X-ray synchrotron radiation from TeV-PeV electrons plays a crucial role in constraining the maximum particle energies and new X-ray studies of TeV PWNe suggest that some of them can accelerate particles up to PeV energies. As such, multi-wavelength observations and broadband spectral energy distributions (SED) modelling of PWNe are the key tools for both localizing and probing the properties of the relativistic particle populations.

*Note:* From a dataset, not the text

DFT results

Within r2SCAN with HSE06 band edges, B on Al's site in GaAl7N8 [Cm] (an ordered alloy, on the 4b site with 4 N neighbours at a mean 1.89 Å, in the growth that favours it most, with chemical potentials relative to the elements of -1.45 eV for B and -1.96 eV for Al) (remark: not checked against measurements) is found to have a ΔE_f(q = +1) with the Fermi energy at the VBM of 1.94 eV, a ΔE_f(q = 0) with the Fermi energy at the VBM of 2.02 eV, a ΔE_f(q = -1) with the Fermi energy at the VBM of 7.90 eV and a formation energy (E_F = E_g/2) of 2.02 eV. One H2O molecule in densified form of amorphous SiO₂ (at one cell's lowest site, centred 1.6 Å from the nearest atom of the undisturbed glass, closest contact H to O 1.64 Å, at rest) was studied in r2SCAN+rVV10 (remark: the glass is a bond-switching model), where its rigid-host harmonic frequency ω of guest mode 7 (in descending order of frequency) equals 570 cm^-1, its rigid-host harmonic frequency ω of guest mode 8 (in descending order of frequency) equals 330 cm^-1 and its rigid-host harmonic frequency ω of guest mode 9 (in descending order of frequency) equals 190 cm^-1. polar orthorhombic (Pca21) HfO₂ (stress-free, uniform polarization reversal with oxygen crossing the cation planes, through Pbcm) was studied in HSE06 on r2SCAN+rVV10 geometries, where its computed E_g (at the transition state) equals 5.92 eV. Within r2SCAN+rVV10 on rev-vdW-DF2 geometries, an ordered monolayer of the amine C8H19N (R-NH2 → RNH2*, R = octyl) on clean Co(0001) (4.76 molecules per nm², 1 per cell) (remark: not checked against measurements) is found to have a per-molecule reaction energy ΔE_r (from the uncoated surface and gaseous reactant, ΔE_r < 0 favorable) of -1.39 eV and a work function of the bare surface of 5.11 eV. Within B2GP-PLYP-D3(BJ)//ωB97X-D3(BJ), F⁻ formation from gaseous InFCl₂ by electron-induced ion-pair dissociation, leaving InCl₂⁺ (remark: not checked against measurements) is found to have a reaction threshold energy from thermochemistry at 0 K of 9.18 eV. Within ωB97M-V//ωB97X-D3(BJ), loss of F⁺ from gas-phase CHFClBr⁺ leaving neutral CHClBr (remark: not checked against measurements) is found to have a D(0 K) of 11.39 eV. Within B3LYP-D4/C-PCM, the Si(NH₂)₂(OH)-NHSiH₃ cluster model of silicon nitride at the third transition state of Si–N cleavage by NH₃(aq) (3 further explicit waters, etchant at 1 mol/L, associative path; at this point: H transfer) is found to have an internuclear distance of the scissile Si–N bond to the leaving group of 2.029 Å and an absolute value of the imaginary frequency of 809 cm^-1. solid Zr(C9H20N3)2Cl2 (C9H20N3 has SMILES CCN=C([N-]C(C)(C)C)N(C)C) (molecular crystal, space group P21/c, 4 formula units per primitive cell, an ordered model of a disordered crystal) was studied in rev-vdW-DF2, where its mean distance between bonded zirconium and chlorine atoms equals 2.468 Å, its mean distance between bonded zirconium and nitrogen atoms equals 2.219 Å, its nearest H–H distance between neighbouring molecules equals 2.07 Å, its nearest C–C distance between neighbouring molecules equals 3.34 Å and its smallest intermolecular C–H separation equals 2.79 Å. Within PBE0-D3(BJ)//ωB97X-D3(BJ), gaseous OEt (name: ethoxyl radical) (remark: this method's mean absolute error is over its lab check's limit; a structure keeps a stray imaginary mode) is found to have an electron affinity E(optimized neutral) − E(optimized anion) of 1.46 eV. Within harmonic transition-state theory on rev-vdW-DF2, the reaction Mo(CO)2(NO)* → Mo(CO)2* + NO* on Mo(110) (remark: this method missed its lab check on barriers; the barrier may be far too high, as the path may not begin at the reactant's lowest pose; no saddle, as the path falls straight to the products) is found to have a log10 of the forward rate coefficient in s⁻¹ at 200 °C of 7.3, a log10 of the forward rate coefficient in s⁻¹ at 300 °C of 8.2, a log10 of the forward rate coefficient in s⁻¹ at 400 °C of 8.8 and a log10(k_rev/s⁻¹) at 300 °C, per site at unit coverages of 8.7. Randomly located nickel vacancy defects (V_Ni) in Al₃Ni₂ [P-3m1, No. 164] (3.0 per 100 lattice sites, or 8% of the Ni sites) was studied in PBEsol, where its RMS atomic displacement from lattice sites equals 0.04 Å and its largest principal strain against the perfect crystal at equal volume (in any cell, uncertain by up to 2 points) equals 0.2 %. interstitial H in amorphous In-Ga oxide (In:Ga = 3:1) (180-atom sample no. 4, Fermi level at the conduction band minimum, against ½H2) was studied in HSE06 (relaxed in HSE06) (remark: a learned potential made the glass; not checked against measurements), where its min. E_f over sites (charge state +1) equals -1.17 eV, its E_form at the most stable site (q = -1, hydride only for q = -1) equals 0.96 eV and its E_form at the most stable site (OH beside 2 trapped e⁻, q = -1) equals 0.52 eV. an anatase cell of 8 TiO₂ units with 1 Pb and 2 Ta occupying Ti positions (lowest arrangement found, stress-free, space group P2) was studied in r2SCAN+rVV10 (remark: not checked against measurements), where its average Ti bond length equals 1.917 Å, its minimum Ti bond distance d_min equals 1.746 Å, its effective number of nearest neighbors around Ti equals 5.3, its maximum atomic displacement of Ti relative to its ideal position equals 0.29 Å, its average Ta bond length equals 1.972 Å and its minimum Ta bond distance d_min equals 1.896 Å. Within ωB97M-V//ωB97X-D3(BJ), electron-impact cracking of ZnCl₂(CO) gas to ZnCl(CO)⁺ + Cl + 2e⁻ (remark: not checked against measurements) is found to have a reaction threshold energy from thermochemistry at 0 K of 11.62 eV. Within PBEsol ΔSCF on r2SCAN+rVV10 geometries, a surface Si atom (bonded to 3 Ni, and to 2 O of the adsorbate; 0.3 Å above the adsorbate-free surface's top heavy atom) beside reacted O3 (split into O (on Si) and 2 × O (on Ni and Si)) on bare NiSi (010) substrate (Pnma axes, b < a, c) (coverage 0.89 per nm²) (remark: its lab check passed, but had no case like this; the thin slab distorts; the surface is metastable, as it has a lower form; other products may be lower) is found to have a Si 2p3/2 BE (vs. E_F, one-point calibration to experiment) of 100.83 eV and a Si 2p3/2 CLS relative to the substrate component of 1.07 eV. Within r2SCAN+rVV10 on r2SCAN geometries, a single Ru interstitial in borosilicate glass containing four B per 15 Si atoms (charge +3, Fermi level at mid-gap, mean over cells' lowest sites) (remark: not checked against measurements; the glass is a bond-switching model) is found to have a dissolution energy relative to bulk Ru of 10.87 eV and a solution energy referenced to the isolated Ru atom of 4.20 eV. Within LAK on r2SCAN geometries, an O atom (bonded to 2 In and 1 Ga; 3.76 Å from the defect) at an O vacancy holding one H (charge -1; as H on metal; the missing O was bonded to 2 In and 1 Zn; nearest metals In at 1.6 Å, In at 1.8 Å, Zn at 2.2 Å, Zn at 2.6 Å and In at 3.4 Å) in amorphous InGaZnO4 of low density (5.24 g/cm³) (remark: such values missed their lab check; a learned potential made the glass; metals trap two of the electrons, and in HSE06 such forms are almost never as stable as charge +1) is found to have a ¹⁷O quadrupolar coupling constant C_Q of 6.16 MHz. an isolated pair of neutral C and Sc atoms (lowest electronic state found, spin-unrestricted) was studied in scalar-relativistic r2SCAN, where its ⟨S²⟩ value at R = 0.35 Å equals 0.75, its ⟨S²⟩ value at R = 0.4 Å equals 0.75, its ⟨S²⟩ value at R = 0.45 Å equals 0.75, its ⟨S²⟩ value at R = 0.5 Å equals 0.75, its ⟨S²⟩ value at R = 0.6 Å equals 0.75 and its ⟨S²⟩ value at R = 0.7 Å equals 0.75. the gas-phase dissociative ionization e⁻ + SiF3(NMe2) → SiF3⁺ + NMe2 + 2 e⁻ was studied in r2SCAN-D4//ωB97X-D3(BJ) (remark: not checked against measurements), where its reaction threshold energy from thermochemistry at 0 K equals 13.42 eV. P63mc 4H-SiC with 2.78% Al occupancy of the Si sublattice (1.3×10²¹ cm⁻³) (periodic array of neutral dopants, site beside 4 C (hexagonal), at the undoped r2SCAN lattice, site symmetry 3m, no spin-orbit coupling) was studied in LAK on r2SCAN geometries (remark: the same calculation in HSE06 missed its lab check; another form is close in energy, and other methods may prefer it), where its hole optical mass equals 1.17 m_0 and its unscreened plasma frequency equals 1.26 eV. Within HSE06, a substitutional sulfur dopant in alpha-germanium (with the pure elements as reservoirs) (remark: an unsure finite-size correction; not checked against measurements) is found to have a formation energy (E_F = E_g/2) of 1.54 eV, a lowest-formation-energy charge state at midgap of 1 e, a ΔE_f(q = +2) with the Fermi energy at the VBM of 0.98 eV, a ΔE_f(q = +1) with the Fermi energy at the VBM of 1.16 eV and a ΔE_f(q = 0) with the Fermi energy at the VBM of 1.67 eV. the gas-phase reaction SO2Cl2 → SO2Cl + Cl was studied in a collision-limit estimate on ωB97M(2)//PBE0-D3(BJ) (remark: not checked against measurements), where its log10 of an upper bound on the high-pressure rate constant in s⁻¹ at 200 °C equals -9.7, its log10 of an upper bound on the high-pressure rate constant in s⁻¹ at 300 °C equals -5.0 and its log10 of an upper bound on the high-pressure rate constant in s⁻¹ at 400 °C equals -1.6. a 3C-SiC crystal (F-43m) with 3.0×10²¹ nitrogen atoms per cubic centimeter incorporated on 6.25% of its silicon sites (periodic array of neutral dopants, at the undoped r2SCAN lattice, site symmetry 3m, no spin-orbit coupling) was studied in TASK on r2SCAN geometries (remark: not checked against measurements), where its shift of the conduction band minimum on doping, referenced to the host atomic cores equals 0.264 eV, its Bloch character retained by the conduction band edge equals 81 %, its projection of the CBM state onto N equals 3.0 % and its conduction band edge spin splitting (minority minus majority) equals -0.060 eV. Within optB88-vdW//r2SCAN+rVV10, the reaction [C2H5O]* + MoCl5 → Cl* + [C2H5O]MoCl4 at a full inhibitor layer of ethanol (bound by EtOH + OH* → C2H5O* + H2O; 5.4 per nm²) on amorphous Al2O3 with 7.2 OH per nm² (1.11 nm² cell) (remark: not checked against measurements; one patch of a glass that a learned potential made; the slab has a lower form) is found to have a ΔE, separated reactants → separated products of -0.33 eV. the hydrogen adatom on the HfSi (210) facet terminated by Si (axis convention b < c < a) was studied in r2SCAN+rVV10//rev-vdW-DF2 (remark: the same calculation in rev-vdW-DF2 missed its lab check), where its reaction energy of formation from gaseous H₂ equals -0.27 eV. the aqueous half-reaction [Ir(OH)6]²⁻ + H⁺ + e⁻ ⇌ [Ir(OH)5(H2O)]²⁻ was studied in r2SCAN-D4/SMD//B3LYP-D4 with no outer waters (remark: the same calculation in ωB97M-V/SMD missed its lab check; the method's mean absolute error on like measurements is 0.26 V), where its E⁰ vs. standard hydrogen electrode equals -0.36 V. Within BEEF-vdW on rev-vdW-DF2 geometries, an ordered monolayer of the carboxylic acid C12H24O2 (R-COOH → RCOO* + ½ H2, R = undecyl) on clean Cu(111) (remark: not checked against measurements; a small difference, which magnifies errors) is found to have a reaction energy ΔE_r per molecule inserted into the monolayer (from 3.64 to 4.55 molecules/nm², negative if downhill) of -1.0 eV and a reaction energy ΔE_r per molecule inserted into the monolayer (from 4.55 to 5.21 molecules/nm², negative if downhill) of -0.3 eV. an isolated pair of neutral Cu and Sb atoms (lowest electronic state found) was studied in scalar-relativistic r2SCAN, where its highest occupied molecular orbital energy at a separation of 0.3 Å equals -2.88 eV, its highest occupied molecular orbital energy at a separation of 0.35 Å equals -2.33 eV, its highest occupied molecular orbital energy at a separation of 0.4 Å equals -2.68 eV, its highest occupied molecular orbital energy at a separation of 0.45 Å equals -7.29 eV, its highest occupied molecular orbital energy at a separation of 0.5 Å equals -7.04 eV and its highest occupied molecular orbital energy at a separation of 0.6 Å equals -6.51 eV. Within PBEsol, an nitrogen vacancy in a TiN(001)/a-Ta₂O₅/TiN(001) electrode stack (in the electrode's outer plane at interface 1, at a site bonded to 1 Ta + 5 Ti, 8.6×10¹³ per cm²) (remark: one site in one model; the oxide holds a little charge at the Fermi level; only its sign was checked against measurements) is found to have a shift in electron barrier height (positive if the EWF increases) of -0.01 eV. Within optB88-vdW//rev-vdW-DF2, the reaction H2* → 2 H* on Si-terminated tetragonal MoSi2(112) precovered with 14.5 O per nm² (1.24 nm² cell) (remark: the same calculation in rev-vdW-DF2 missed its lab check on clean surfaces' barriers; the layer has a lower arrangement that the search missed; the surface itself rearranges; may include a further rebuilding of the surface) is found to have an apparent activation energy relative to the gas-phase reactant of 0.92 eV. fcc Rh(111) with an ordered (1×1) H monolayer (primitive surface cell) was studied in PBEsol + Boltzmann transport (remark: the same calculation in r2SCAN missed its lab check; the layer's order was imposed; the layer has no moiré or disorder to scatter from), where its drift-momentum loss fraction 1 − p on electron scattering (specular = 0) equals 0.586 and its surface-scattering contribution to the resistivity–thickness product per surface, thick-film limit equals 3.06 μΩ cm nm. Within B3LYP-D4/C-PCM, the third intermediate in the aqueous cleavage of the Si-N bond of Si(NH2)2F-NHSiH3 (a cluster model of silicon nitride) by water (helped by H2PO4⁻) (3 further explicit waters, etchant at 1 mol/L, associative path; at this point: adduct) is found to have an internuclear distance of the scissile Si–N bond to the leaving group of 1.760 Å, a length of the new Si-O bond of 1.677 Å and an angle between the newly bound group and the leaving group at the reaction center of 119 degrees.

We present a new study of the second brightest TeV source in the Galactic Center region: the PWN powered by the energetic pulsar PSR J1747−2809 and located inside the composite-type supernova remnant G0.9+0.1. The characteristics observed from X-ray to TeV gamma-rays, including a nearby UHE source observed by HAWC, indicate that G0.9+0.1 is a PeVatron candidate. For the first time NuSTAR has detected hard X-ray emission up to 30 keV, revealing the synchrotron burn-off signature of the relativistic electrons. New insights on the source are provided through multiwavelength SED modeling incorporating radio to TeV data. Preliminary results suggest that the PWN in G0.9-0.1 has not yet interacted with the reverse SNR shock, offering a valuable case study for future observatories such as CTAO, AXIS, and NewAthena.